House Speaker Paul Ryan’s amnesty bill got only 121 GOP votes in the House, marking a huge defeat despite his earlier effort to gain votes from business-first legislators by offering to add two huge visa-worker programs.
The 121-to-301 defeat showed the populist shift in the GOP’s caucus towards the lower-immigration/higher wages policies pushed by President Donald Trump, and away from Ryan’s brand of donor-backed, business-first, wage-lowering immigration policies.
Ryan’s bill got fewer votes than the tougher bill drafted by Rep. Bob Goodlatte, which did not include a full amnesty but only allowed work-permits to roughly 700,000 migrants. On June 21, 193 legislators backed Ryan’s bill, just 27 votes short of a majority.
112 Republicans voted against Ryan’s bill.
Over the weekend, Ryan added two visa-worker programs — the new H-2C program and a H-2B expansion — in the hope of building support from business groups and business-first GOP legislators. Both visa programs were pulled from the final version of the bill because they did not raise the vote level.

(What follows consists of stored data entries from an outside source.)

Calculated properties

crystal, symmetry, case, experiment, functional, result
AgLuPbS3, Cmc2_1, -, -, HSE, calculated band gap 2.2 eV
Na3Se4V, P-42_1c, -, -, GGA-PBE, volume 26 Å³/atom
CuLaOS, P4/nmm, -, "band gap = 3.14 eV (tetragonal, direct)", HSE, calculated band gap 2.9 eV
LiY3As2Se2, R-3m, -, -, HSE, volume 24 Å³/atom
Li2BeB2O5, C2221, -, -, HSE, calculated least direct gap 9.16 eV
C2KN3, Cm, -, -, r²SCAN+rVV10, formation energy -0.3 eV/atom
α-AlNaO2, -, -, -, r²SCAN+rVV10, shear modulus 110 GPa; Young's modulus 267 GPa
AgClO4Pb4, P4/n, -, -, HSE, calculated least direct gap 3.42 eV
CHf2N, I4_1/amd, -, -, r²SCAN, volume 12 Å³/atom
Au3Ba4CsSb2, R3m, -, -, HSE, calculated band gap 0.6 eV
Bi4PbRbTi3, P6/mmm, spin-unpolarized, -, r²SCAN, bulk modulus 26 GPa
RhTeY, F-43m, -, -, r²SCAN, shear modulus 49 GPa; Young's modulus 127 GPa
F6KMnNi, Imma, -, -, r²SCAN+U, calculated least direct gap 1.78 eV
BF5HNa, Cc, -, -, r²SCAN, density 2.30 g/cm³; energy above competing phases 30 meV/atom; cohesive energy 4.52 eV/atom
LiN4Ta3, Pmma, -, -, r²SCAN, calculated band gap 0.0 eV
Cr2MnS4, Imma, -, -, r²SCAN, calculated band gap 0.0 eV
BiLuO6Ra2, Fm-3m, -, -, r²SCAN, volume 16 Å³/atom
AsAuMg, P6_3mc, -, -, r²SCAN, density 8.40 g/cm³; energy above competing phases 103 meV/atom; cohesive energy 3.05 eV/atom; states at Fermi level 0.13 per eV per atom
GeHgS4Zn, I-4, -, -, HSE, net magnetic moment 0.0 μB/atom
As3FeO6, R3c, -, -, r²SCAN+U, density 4.29 g/cm³
FeGa2Hf6, P-62m, spin-unpolarized, -, r²SCAN, volume 19 Å³/atom
Ce2Ti2Sn2N, I4/mmm, -, -, GGA-PBE, density 6.90 g/cm³; energy above competing phases 59 meV/atom; cohesive energy 5.27 eV/atom; states at Fermi level 2.14 per eV per atom
Ra(N3)2, C2/c, -, -, HSE, calculated band gap 4.5 eV
BaCo2P4, I4/mmm, spin-unpolarized, -, r²SCAN, density 5.25 g/cm³; cohesive energy 4.25 eV/atom; states at Fermi level 0.61 per eV per atom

Computed values

crystal	space group	theory	remark	result
AlYC	Cmcm	HSE06 hybrid DFT	-	ΔHf -0.5 eV atom⁻¹
MgCa2PAs	Cmc21	PET-OMat-S (machine-learned potential)	without LO-TO splitting	highest-frequency Γ mode without LO–TO splitting 334 1/cm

Computed values

Formula & Case & Functional & Work function φ [eV] \\
\hline
IrPtSi$_{2}$ & (100)-oriented film, thickness ≈ 7 Å, indices referred to the ordered cell & r2SCAN meta-GGA & 4.96 \\
Ni$_{2}$ZnGa & (110)-oriented film, thickness of about 8 Å, with substitution of the outermost Ga by Pb & DFT (PBEsol) & 4.24 \\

rSCAN run on Cu4PdSr (space group P-6m2) (remark: doubtful: it includes the strain energy of another functional's geometry) finished: formation energy = -0.2 eV/atom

Calculated properties

Crystal	Space group	System	Functional	Remark	Result
ZrSnSi2O8	I-4	1 + 1 superlattice	AM05	doubtful	reciprocal of the direction-averaged inverse hole effective mass 1.490 mₑ
MgHgCd2Se4	I-4	1 + 1 superlattice	optB88-vdW	-	reciprocal of the direction-averaged inverse hole effective mass 0.177 mₑ
SnPbMg2Se2Te2	P3m1	2 + 2 superlattice	DFT-PBEsol	-	reciprocal of the direction-averaged inverse hole effective mass 0.718 mₑ
KNaYb2Se4	P-6m2	1 + 1 superlattice	DFT (r2SCAN)	-	reciprocal of the direction-averaged inverse hole effective mass 0.501 mₑ
ordered Mg0.5Zn0.5Se	Cmmm	1 + 1 superlattice	DFT (r2SCAN)	-	reciprocal of the direction-averaged inverse hole effective mass 0.670 mₑ
TlAgS	P4/nmm	-	DFT (LDA)	-	reciprocal of the direction-averaged inverse hole effective mass 0.648 mₑ
Cd2ZnHgS4	Pc	2 + 2 superlattice	DFT (LDA)	-	reciprocal of the direction-averaged inverse hole effective mass 0.249 mₑ
ZnGePSb	Cc	-	DFT-PBEsol	-	reciprocal of the direction-averaged inverse hole effective mass 0.095 mₑ
Sn2ZnCdTe4	P3m1	1 + 1 superlattice	r2SCAN+rVV10	doubtful: the gap is so narrow that the bands may be inverted	reciprocal of the direction-averaged inverse hole effective mass 0.309 mₑ
LaAlTeSe	Pm	1 + 1 superlattice	DFT (r2SCAN)	-	reciprocal of the direction-averaged inverse hole effective mass 0.276 mₑ; modulus of rigidity (Hill average) 30.50 GPa; Young's modulus E in the Hill approximation 76.65 GPa; Poisson's ratio from the Hill-averaged bulk and shear moduli 0.257; polycrystalline longitudinal elastic wave velocity v_l 4.097 km/s; S-wave velocity of the polycrystalline material 2.344 km/s
KCuC2	P42/mmc	-	hybrid DFT (HSE06)	doubtful	reciprocal of the direction-averaged inverse hole effective mass 1.183 mₑ
KNaCu2Te2	P-3m1	-	optB88-vdW	-	reciprocal of the direction-averaged inverse hole effective mass 0.199 mₑ; modulus of rigidity (Hill average) 21.07 GPa; Young's modulus E in the Hill approximation 52.99 GPa; C11 99.06 GPa; C12 40.59 GPa; C13 16.29 GPa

Computed values

LAK run on (10-10)-oriented Sn3SSe2 surface [P-3m1], 14.4 Å thick film finished: ionisation energy = 4.4 eV
PBE run on Ag2BaAs2 [I4/mmm] (remark: doubtful: it includes the strain energy of another functional's geometry) finished: formation energy per atom = -0.5 eV atom⁻¹
PBE+D3(BJ) run on (10-10)-oriented AlInCu2O4 surface [P-3m1], 8.0 Å thick film finished: EA = 4.3 eV
PBEsol run on Sn2CuAg2Pd3 [Pmm2], As_Sn center (site 1 of 2), 25% As substitution finished: density of states within about 0.4 eV of the Fermi energy = 0.409 states/eV per atom
PBEsol run on ordered Ga0.5Al0.5N [Pmn21], C_N center (next to 3 Al and 1 Ga), substituted fraction x = 1/16 finished: net spin magnetisation per cell = 0.999 μ_B, largest on-site spin moment = 0.269 μ_B
PBEsol run on Hf5ZrN6 [C2/m] finished: unit-cell parameter a = 5.513 Å, b = 9.554 Å, unit-cell edge length c = 5.510 Å
PBE run on Al3As2Sb [I-4m2], neutral V_Al center (next to 4 As), 54 atoms per supercell finished: calculated gap between the highest occupied and lowest unoccupied levels = 0.000 eV
LAK run on AlGaScInO6 [Cm] (remark: doubtful) finished: mh* (harmonic average over directions) = 2.381 mₑ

formula	space group	method	calculated E_g^dir [eV]	lab value
YTaO4	P-4m2, tetragonal	DFT-LDA	2.778	YTaO4 (C2/c): band gap 5.0 eV (transmittance)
{"formula": "BaVS3", "case": "(110) film, about 11 Å thick, with Se for the outermost S", "xc": "DFT (r2SCAN)", "density of states within about 0.2 eV of the Fermi energy [states/eV per atom]": 0.295, "near-E_F spin polarization [%]": 3.69, "maximum local spin moment [μ_B]": 1.088}
{"formula": "rhombohedral Al2 Co1 Ni2", "sg": "R-3m, No. 166", "xc": "hybrid DFT (HSE06)", "remark": "doubtful: it includes the strain energy of another functional's geometry", "formation energy [eV per atom]": -0.22}
{"formula": "BaSnZnSb2", "sg": "Cc", "case": "neutral Sn-on-Zn antisite, 30-atom cell, from the pure elements", "xc": "hybrid DFT (HSE06)", "remark": "doubtful: it includes the strain energy of another functional's geometry", "ΔE_f [eV]": 1.15}
{"formula": "monoclinic Ag1 La1 Se3 Sr1", "sg": "P2_1/m, No. 11", "case": "(010) slab, 8.5 Å thick film", "xc": "DFT (PBEsol)", "ionization potential (IP) [eV]": 4.94}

With PBEsol, we obtain for CoAs₂O₆ (P-31m, No. 162) a heat of formation of -1.18 eV/atom.

Calculations on In₃Ga₂BAs₆ (P3m1, No. 156) with SG4 yield a heat of formation of 0.02 eV/atom.

Calculations on TaAu₃ (Pmmn, No. 59) with r2SCAN yield a heat of formation of -0.01 eV/atom.

Calculations on KCuBi₂O₂Se₂ (P-4m2, No. 115) with PBEsol yield a heat of formation of -0.61 eV/atom.

Calculations on SbOCl (P4/nmm, No. 129) with r2SCAN yield a heat of formation of -1.26 eV/atom. When SbOCl (monoclinic, P21/c) is measured, the formation enthalpy is -380 kJ/mol (298 K).

Calculations on NbMoCo10 (R-3) with BEEF-vdW yield a heat of formation of 0.05 eV/atom.

With r2SCAN, we obtain for Ba4Hg2AsP3 (P1) (P1 order with 44% unlike pairs) a heat of formation of -1.01 eV/atom.

With r2SCAN, we obtain for YCr₂AlO₆ (R3, No. 146) a heat of formation of -2.93 eV/atom.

Ryan’s bill was also far less ambitious than the “Gang of Eight” amnesty bill passed by the Senate in 2013. His bill would have given an amnesty to roughly 2 million people over 10 years, without adding more people to the economy.
In contrast, the 2013 legislation which would have provided an amnesty to at least 11 million illegals — and also doubled legal immigration rates. Overall, the 2013 bill would have handed out an additional 30 million green cards over the next decade. That huge influx would have moved more of the nation’s annual income from wage-earners to Wall Street investors, according to a report by the Congressional Budget Office.
Ryan’s bill was strongly supported by the U.S. Chamber of Commerce — but only because lobbyists expected the Senate’s bipartisan cheap-labor caucus would reverse Ryan’s modest cuts in legal immigration during the Senate’s debate.
The populist shift was recognized in 2014 when the GOP leadership refused to put the Senate’s “Gang of Eight” bill up for a vote. The GOP’s pro-amnesty Majority Leader, Rep. Eric Cantor, lost his primary in June 2014, and Democrats lost nine Senate seats in November 2014.
In November 2016, Trump won the White House on a promise of pro-American reform.
Ryan’s defeat clears the deck for Trump to run a pro-American immigration-reform campaign throughout the November midterms. That campaign has already started on Trump’s Twitter account:
Polls
Amnesty advocates rely on business-funded “Nation of Immigrants” push-polls to show apparent voter support for immigration and immigrants.
But “choice” polls reveal most voters’ often-ignored preference that CEOs should hire Americans at decent wages before hiring migrants. Those Americans include many blue-collar Blacks, Latinos, and people who hide their opinions from pollsters. Similarly, the 2018 polls show that GOP voters are far more concerned about migration — more properly, the economics of migration — than they are concerned about illegal migration and MS-13, taxes, or the return of Rep. Nancy Pelosi.
Immigration Economics
Currently, four million Americans turn 18 each year and begin looking for good jobs in the free market — but the government provides green cards to roughly 1 million legal immigrants and temporary work-permits to roughly 3 million foreign workers.
The Washington-imposed economic policy of economic growth via mass-immigration shifts wealth from young people towards older people by flooding the market with foreign labor. That process spikes profits and Wall Street values by cutting salaries for manual and skilled labor offered by blue-collar and white-collar employees. The policy also drives up real estate prices, widens wealth-gaps, reduces high-tech investment, increases state and local tax burdens, hurts kids’ schools and college education, pushes Americans away from high-tech careers, and sidelines at least 5 million marginalized Americans and their families, including many who are now struggling with opioid addictions.